The timing matters. Mayor Jaume Collboni's administration has staked a significant part of its second-term agenda on tightening the city's short-term rental crackdown, expanding the tourist tax — which rose to €4 per night for five-star accommodation in April 2026 — and digitising bureaucratic processes to make them faster for local residents. Dirty image data undermines all three goals at once. When a single photograph appears attached to dozens of separate property listings in the Habitatge Metropolità registry, inspectors cannot easily confirm which unit they are looking at, slowing enforcement of the 10,000-licence cap on tourist apartments the city has maintained since 2021.
Where the Problem Shows Up on the Ground
The effects are most visible in two areas. In the Eixample district, where short-term rental density is highest along streets such as Carrer del Consell de Cent and Carrer de Provença, duplicate images linked to the same property have appeared in separate applications filed under different owner names. Residents in the neighbourhood association Veïns de l'Esquerra de l'Eixample have described encountering listings that look identical yet claim to be distinct units — a situation that makes it harder to challenge a licence or prove a flat has been illegally converted.
The second pressure point is Barceloneta. The waterfront neighbourhood, which has spent years fighting tourist apartment saturation, relies on the city's PEUAT zoning plan — the Special Tourism Accommodation Plan — to block new licences. When image metadata is duplicated or mismatched, the automated cross-referencing tools that the city uses to enforce PEUAT boundaries can return false negatives, suggesting a property is compliant when it may not be.
Barcelona's municipal housing platform, the Consorci de l'Habitatge de Barcelona, handles thousands of applications for public rental assistance and affordable housing each year. A mismatch in property photographs attached to subsidy applications can trigger manual review, adding weeks to processing times. The consorci processed roughly 14,000 rental aid applications in 2025, according to its published annual activity data. Even a modest error rate caused by duplicate imagery translates into hundreds of delayed cases.
What Residents Should Do Now
The Ajuntament's digital audit, coordinated through the Institut Municipal d'Informàtica, is expected to produce a first remediation report by September 2026. The process involves cross-matching image hashes against property cadastre references held by the Catastro — the national property registry — to identify true duplicates versus legitimate lookalike photographs of similar buildings.
For residents making housing applications or filing complaints about unlicensed tourist flats through the city's OAC — the Oficina d'Atenció al Ciutadà — the practical advice from the digital services unit is straightforward: attach your own dated photographs when submitting any property-related document, rather than relying on images already in the system. Use the reference number from your nota simple, the basic cadastral document available from the Registre de la Propietat on Carrer de Jonqueres, to anchor your submission.

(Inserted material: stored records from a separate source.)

First-principles data

Ru vacancy on the Al/Ru-terminated (211) surface of CsCl-type RuAl, bulk-truncated surface / RPBE (remark: the same calculation in r2SCAN missed its lab check on pure metals' adatoms; uses lower magnetic states in which it wasn't relaxed; this ideal face wouldn't be stable in equilibrium) / migration energy along [011̄] 1.91 eV / diffusion barrier Em perpendicular to [011̄] 2.82 eV
HfSiO4 in I41/amd, B migration by the interstitial mechanism, path: the lowest for long-range travel along one line, charge -1 / r2SCAN (remark: not checked against measurements) / migration barrier Em 1.31 eV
Calculated properties

[AM05] (110)-oriented monoclinic ordered W0.5Mo0.5Si2 surface in C2/m, monoclinic, thickness t = 8.9 Å: vacuum work function = 4.86 eV
[PBE+D3(BJ)] rhombohedral AsSSbTe2 in R3m, rhombohedral, atomically thin sheet, N = 2 layers: computed E_gap = 0.64 eV
[vdW-DF-cx] PtNi2 in P2/m: net spin moment = 0.54 Bohr magnetons per atom
[LDA] Ge3Si3N8 in C2, O substituting for N (site 1 of 4), 6.25% O (remark: doubtful): net μ_spin per cell = 1 μ_B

With r2SCAN+D3(BJ)-ATM, we obtain for SrCaTi2F12 [R-3m] a highest zone-centre vibration of the computed cell of 645.0 cm⁻¹.
With SevenNet-l3i5 (machine-learned potential), we obtain for Cs2Zn7CdP2As4 [Fmm2] a highest zone-centre vibration of the computed cell of 215.0 cm⁻¹ and an energy of mixing from CsZn4PAs2 and CsCd4PAs2 in the P4/mmm structure of 6.846 meV/atom.
With LDA, we obtain for Sr2HfZrO6 [P4/m] a highest zone-centre vibration of the computed cell of 794.9 cm⁻¹.
Calculations on LaScO2S [Cmcm] with SevenNet-0 (machine-learned potential) yield a highest zone-centre vibration of the computed cell of 610.3 cm⁻¹.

Calculated properties

Ag3TeSe3Br (R3m) by PET-OMAD-S (machine-learned potential) => volume 27.4 Å³ per atom
Cd3S2Te (Imm2) by MACE-MPA-0 (machine-learned potential) => volume 29.3 Å³ per atom
RhNiSi4 (R-3m) by PET-OMat-S (machine-learned potential) => volume 14.3 Å³ per atom
GaAl4PAs4 (Imm2) by SevenNet-0 (machine-learned potential) => volume 23.0 Å³ per atom
Sr2MnReSi2 (P-4m2) by N12 => volume 22.9 Å³ per atom
SmCsSe2 (R-3m) by r2SCAN => volume 34.7 Å³ per atom
ordered SrCaSi0.5Ge0.5 (Imma) by PBEsol => volume 30.4 Å³ per atom
CuPtNi2Al4 (C2/m) by PET-OMat-S (machine-learned potential) => volume 13.0 Å³ per atom
SrCu2Sn (R-3m) by PBEsol => volume 22.2 Å³ per atom
Ga2SeTe2 (Cc) by HSE06 => volume 30.5 Å³ per atom
AuHg2InS4 (Pmn21) by r2SCAN => volume 25.4 Å³ per atom
Cs4IrS4 (C2/m) by SevenNet-0 (machine-learned potential) (remark: not the ground state; doubtful: it relaxed to a cell whose proportions differ from the given one's by over 8%) => volume 38.1 Å³ per atom
Mg2GeO4 (magnesium orthogermanate) (Pbam) by rigid-ion Morse (force field) => volume 9.9 Å³ per atom; vs expt.: Mg2GeO4 (Fd-3m): volume 10.01 Å³/atom (diffraction)
ordered In2S1.5Se1.5 (Pm) by rVV10 => volume 26.6 Å³ per atom
AgInS2O8 (C2/m) by PBEsol => volume 13.7 Å³ per atom
ordered Ti5Zn4Al0.5Ga0.5 (I4/mmm) by r2SCAN => volume 15.3 Å³ per atom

For anyone contesting a short-term rental licence in their building, the housing advocacy organisation Sindicat de Llogateres recommends requesting a full document history — including all attached images — through a formal information access request under Catalan transparency law. That paper trail becomes essential if a duplicate image has been used to make two separate addresses look like one, or vice versa.
The audit is a quiet piece of administrative housekeeping, but its outcome will shape how confidently the city can enforce its most visible housing policies. Clean data is not glamorous, but in a city where the difference between a legal rental and an illegal one can come down to a single photograph, it counts for a lot.